Colts: Mike Tannenbaum’s explanation for ripping Carson Wentz trade doesn’t even make sense
When the Indianapolis Colts traded for Carson Wentz, it’s fair to say it was met with mixed reviews, with much of the criticism suggesting that it’d be hard for them to revive the former No. 2 pick after his decline over the last couple of seasons.
That’s certainly valid. It’s a big risk.
But the organization is banking on head coach Frank Reich’s guidance, since he was the offensive coordinator for Wentz’s rookie year and then his MVP-caliber 2017 campaign.
On the other hand, Indy is really only tied to him for two years.
He quickly becomes a cap casualty after 2022, and it probably makes the most sense to see what he’s got for the next two years, given the rest of this roster is built to win right now.
So, while we understand the risks, we’re not going to take nonsensical opposition to his move.
If you’re going to express displeasure with the move, at least have better reasoning than former NFL GM Mike Tannenbaum, who went on a huge rant shortly after the Colts made the trade with the Eagles.

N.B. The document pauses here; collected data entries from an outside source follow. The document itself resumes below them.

## HfTaW3Ir (R3m)
ML-DFT (PBEsol) results
formation enthalpy: -0.22 eV/atom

Task: estimate the ML-r2SCAN+rVV10 result for amorphous zinc-tellurium-selenium-sulfur (23 at.% Zn, 34 at.% Te, 17 at.% Se and 26 at.% S) (remark: a learned potential made the glass).
Answer: formation energy -0.25 eV/atom

Task: estimate the ML-r2SCAN+rVV10 result for KNa2CeCl6 (R3).
Answer: formation energy -2.38 eV per atom

Task: estimate the ML-GW (G0W0 from r2SCAN) result for InMo(BF4)F2 (P1).
Answer: predicted band gap 4.76 eV

Q: What does ML-DFT-r2SCAN give for Fe16Ru47Cd (Cm)?
A: The bulk modulus is 265 GPa.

- Ni2(AsO4)Cl (space group P21/m), at 300 K: ML-r2SCAN+U coherence contribution to lattice thermal conductivity in percent 5.8
- CaTa2O11P2 (space group No. 15), absolute temperature 300 K: ML-r²SCAN coherence contribution to lattice thermal conductivity in percent 15.0
- Sr2Si5Pd3Se6S8 (space group No. 4), absolute temperature 300 K: ML-r2SCAN+rVV10 coherence contribution to lattice thermal conductivity in percent 28.8
- LaNO3 (space group No. 148), absolute temperature 300 K: ML-r²SCAN coherence contribution to lattice thermal conductivity in percent 23.5
- RhTaSb (space group No. 216), absolute temperature 300 K: ML-r²SCAN coherence contribution to lattice thermal conductivity in percent 1.9
- Sr2Pt3O8 (space group R-3m), at 300 K: ML-r²SCAN coherence contribution to lattice thermal conductivity in percent 1.3
- Ti2LaNaO6 (space group No. 146), absolute temperature 300 K: ML-r²SCAN coherence contribution to lattice thermal conductivity in percent 24.8
- Sn2CdBeP4 (space group No. 82), absolute temperature 300 K: ML-r2SCAN+rVV10 coherence contribution to lattice thermal conductivity in percent 0.0
- CdP4 (space group P41212), at 300 K: ML-r²SCAN coherence contribution to lattice thermal conductivity in percent 16.8
- Rb2GdCl5 (space group I41/a), at 300 K: ML-r²SCAN coherence contribution to lattice thermal conductivity in percent 37.4
- GaScZn3O6 (space group No. 160), absolute temperature 300 K: ML-r²SCAN coherence contribution to lattice thermal conductivity in percent 1.8
- Zr3YF15 (space group No. 167), absolute temperature 300 K: ML-r²SCAN coherence contribution to lattice thermal conductivity in percent 37.7
- PdNiSr3O6 (space group No. 167), absolute temperature 300 K: ML-r²SCAN coherence contribution to lattice thermal conductivity in percent 14.8
- Ra5Cr3O12Cl (space group P63), at 300 K: ML-r2SCAN+U coherence contribution to lattice thermal conductivity in percent 32.4
- Bi2Ba2O2Se3 (space group No. 12), absolute temperature 300 K: ML-r2SCAN+rVV10 coherence contribution to lattice thermal conductivity in percent 9.6
- Sn2CdBeAs4 (space group No. 121), absolute temperature 300 K: ML-r²SCAN coherence contribution to lattice thermal conductivity in percent 0.5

According to ML-r²SCAN with spin–orbit coupling, SnAs₂ (Pnma) has an energy separation of the spin-split conduction bands of 0 meV.

According to ML-r²SCAN with spin–orbit coupling, NaGdMgTeO6 (P21/m) has an energy separation of the spin-split conduction bands of 0 meV.

According to ML-r²SCAN with spin–orbit coupling, Al₄CaSrH₁₆ (P2₁2₁2) has an energy separation of the spin-split conduction bands of 0 meV.

According to ML-r²SCAN with spin–orbit coupling, CdLi₂SiO₄ (Pmn2₁) has an energy separation of the spin-split conduction bands of 0 meV.

At the ML-r²SCAN with spin–orbit coupling level, YKCs₂Br₆ (Fm-3m) shows an energy separation of the spin-split conduction bands of 0 meV.

According to ML-r²SCAN with spin–orbit coupling, Tl₈Li₉K₃I₅Br₁₅ (P2₁) has an energy separation of the spin-split conduction bands of 37 meV.

According to ML-r²SCAN with spin–orbit coupling, Sr2PbUS6 (P21/c) has an energy separation of the spin-split conduction bands of 0 meV.

At the ML-r²SCAN with spin–orbit coupling level, Sr3Ga(BO3)3 (Immm) shows an energy separation of the spin-split conduction bands of 0 meV.

According to ML-r²SCAN with spin–orbit coupling, MgSbF5 (C2/c) has an energy separation of the spin-split conduction bands of 0 meV.

At the ML-r²SCAN with spin–orbit coupling level, BaSrMo2O8 (I-4m2) shows an energy separation of the spin-split conduction bands of 0 meV.

According to ML-r²SCAN with spin–orbit coupling, Dy₄SrSi₅O₁₇ (P2₁/m) has an energy separation of the spin-split conduction bands of 0 meV.

According to ML-r²SCAN with spin–orbit coupling, Ce₂CaSrAs₄ (P-1) has an energy separation of the spin-split conduction bands of 0 meV.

Estimates, from a fitted model

Columns: ML-estimated enthalpy of formation from the elements [eV/atom]; ML-estimated Debye temperature [kelvin]
PtI2, -0.16 120
PdS4In2, -0.65 225
Ho3ErO6, -3.91 385
TlMo3 (Pm-3n, no. 223), 0.23 354
Ga1.97Ce0.03O3, -2.29 556
CuF1.3I0.7, -1.15 199
Sc3Ge (I4/mcm, no. 140), -0.68 377
Ca0.36Ni2.64O4 (I41/amd, no. 141), -1.32 513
Estimates, from a fitted model

# ML-estimated lattice constant a [ångströms]; ML-estimated formation enthalpy per atom [eV/atom]
GaLa3NiO7 (P6_3, hexagonal) | 8.09 -3.04
Mo0.87Fe0.13 (Im-3m, cubic) | 4.731 0.03
Co2GeS4 (Fd-3m, cubic) | 8.66 -0.52
Y2CoO4 (I4/mmm, tetragonal) | 4.280 -3.12
SmH4O2 (I41/amd) | 7.24 -1.54
RbNaTeH6O6 (P31c, trigonal) | 7.45 -1.28
Sc2Ge2O7 (P41212) | 7.67 -2.88
Er4NiAl (F-43m, cubic) | 11.30 -0.39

Approximate values from a learned model for materials that may not exist.

hexagonal CoFeO3 (P6_3cm)
functional: ML-r²SCAN+U, with HSE06's ε∞
static dielectric constant κ: 14.9

a-Mg-Si-O (cation ratio Mg:Si = 56:44)
functional: ML-r²SCAN+rVV10
remark: a learned potential made the glass
formation energy: -3.00 eV atom⁻¹

orthorhombic Pa2RaS6 (Pmm2)
functional: ML-r²SCAN+rVV10, averaged at 300 K
average hole effective mass: 0.93 m₀

amorphous Zn51In32Ga17 oxide
functional: ML-r²SCAN+rVV10
remark: a learned potential made the glass
Young's modulus (Y): 100 GPa

tetragonal AgRbS (I4/mmm), sulfur-site fluorine
functional: ML-r²SCAN+rVV10 with HSE06 band edges
remark: further charges may be stable
transition level ε(1+/0) measured from the VBM: 1.52 eV

(001)-oriented orthorhombic As3Rb2Rh4Sn surface (Amm2)
functional: ML-RPBE
ΔE_CO* (RPBE): -0.33 eV

GeTe2 (I41/a)
functional: ML-HSE
estimated energy band gap: 0.95 eV

orthorhombic Sc2Se3 (Fddd), scandium-site magnesium, at the chemical potential limit most favorable to the defect
functional: ML-r²SCAN with HSE06 band edges
remark: further charges may be stable
formation energy with the Fermi level at midgap: 0.22 eV

interface between Sb3Hf and HfSiO4
functional: ML-r²SCAN
remark: a learned potential made the glass; this method failed a lab check
EWF: 4.53 eV

amorphous Si71Ti29 oxynitride with 10% N
functional: ML-r²SCAN+rVV10
remark: a learned potential made the glass
Young's modulus (Y): 80 GPa

rhombohedral KN4Zr3 (R-3m)
functional: ML-r²SCAN
bulk modulus: 160 GPa

a-Si-Mg-K-Zn-O (cation ratio Si:Mg:K:Zn = 50:26:14:10)
functional: ML-r²SCAN+rVV10
remark: a learned potential made the glass
dens.: 2.69 g cm⁻³

(001)-oriented tetragonal Fe3Rh4 surface (I4/mmm)
functional: an ML model of the study of adsorption in HSE06 (starting from r²SCAN's structures)
ΔE_ads(OH) at the HSE06 level: 0.10 eV

(201)-oriented cubic BiO8Pt6 surface (Pm-3)
functional: ML-r²SCAN
OOH adsorption energy using the regularized-restored SCAN (r²SCAN) functional: 3.30 eV

cubic Pd(111)/cubic LiZn(111)
functional: ML-r²SCAN+rVV10
remark: this method failed a lab check
ideal work of separation: 2.95 J/m2

monoclinic Ca5S4Se (C2/m), selenium-site germanium, at the chemical potential limit most favorable to the defect
functional: ML-r²SCAN with HSE06 band edges
remark: further charges may be stable
formation energy with the Fermi level at midgap: 1.97 eV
Estimates from a network trained on simulations for possibly hypothetical materials:

With ML-r2SCAN+rVV10, we obtain for orthorhombic Ca3SnTe4 in Pmm2 (remark: without LO-TO splitting) a highest Γ-point phonon frequency of 185 1/cm.

Calculations on amorphous Ba25Ge8Te37Se30 with ML-r2SCAN with HSE06's shift (remark: a learned potential made the glass; this method failed a lab check) yield a predicted E_g (Tauc) of 1.34 eV.

With ML-r2SCAN with hybrid band edges, we obtain for the a-Al0.9Si0.1O1.55/Si insulator-semiconductor interface (remark: a learned potential made the glass; this method failed a lab check) a band offset CBM(insulator) − CBM(semiconductor) of 1.62 eV.

With ML-r2SCAN, we obtain for tetragonal Hf3Mn2Ni in P4/mmm a shear modulus μ of 76 GPa.

With ML-r2SCAN, we obtain for the bismuth–titanium anti-site defect pair in hexagonal Ti4C2BiAs in P-6m2 (charge: 0) a ΔE for site exchange of a nearby atom pair of 4.57 eV.

Calculations on tetragonal Os2Al2Si in I4mm with ML-r2SCAN yield a low-frequency dielectric constant of 32.0.

Calculations on Pb(111) on LiF(110) (rock salt structure) with ML-r2SCAN+rVV10 with HSE06 band edges yield an n-SBH of 5.95 eV.

Calculations on the (310) surface plane of tetragonal Y5BS4 in I4/m with ML-r2SCAN yield a surface energy γ of 0.79 J/m2.

Calculations on the (001) surface plane of monoclinic Sr3CoPtO6 in C2/c (from the bulk band edges) with ML-HSE06 yield an ionization energy of 4.90 eV.

Calculations on amorphous Se66Y18Mg16 oxide with an ML model of a learned potential yield a mass density of 3.82 g cm⁻³.

Calculations on the β-(AlxGa1−x)2O3 (x = 0.25)/β-AlInxGa1−xO3 (x = 0.5) heterojunction, coherently strained to (−201)-oriented β-Ga2O3 with an ML model of a dielectric-dependent hybrid + spin-orbit coupling (remark: this method failed a lab check) yield a band offset CBM(second layer) − CBM(first layer) of -0.04 eV.

Calculations on triclinic Cu3ZrO5 in P-1 with ML-r2SCAN+U+rVV10 yield a shear modulus μ of 51 GPa.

Formula & Symmetry & System & Theory & Heat of solution from its element [eV] \\
\hline
elemental bismuth & R-3m, rhombohedral & dilute Mn dopant & ML-r2SCAN+rVV10 & 1.0 \\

Mike Tannenbaum’s reasoning for criticizing the Colts-Carson Wentz trade is senseless.
“When you give up two high picks like they did, you’re fully committing that this will be your quarterback for the next decade,” Tannenbaum attempted to explain.
Since when is a third-rounder and a conditional second-rounder enough to justify that you have to commit to a player for a decade? Look what the Eagles gave up for Wentz in the first place! Look at what the Ravens surrendered for Lamar Jackson. Shall we keep going? The Jets and Sam Darnold. Cardinals and Josh Rosen. Bills and Josh Allen.
Some worked. Some didn’t. But on what planet is this a prohibitive price to pay for an established NFL quarterback who will be getting better coaching, have more offensive weapons and adequate protection in the pocket? Wentz had none of that for much of his last three years in Philly.
Oh! Looks like Tannenbaum came around? Did he simply conduct a shred of research after putting out his ill-advised take on live television?
If Wentz doesn’t work out and it ends up costing Indy a third-rounder and a second-rounder, that’s probably better than using this year’s first-round pick and trading next year’s for an unproven draft prospect at the quarterback position. Wentz has the familiarity, the postseason experience, and the potential.
That’s exactly what the Colts need. All they have to do is fix him and do what the Eagles couldn’t.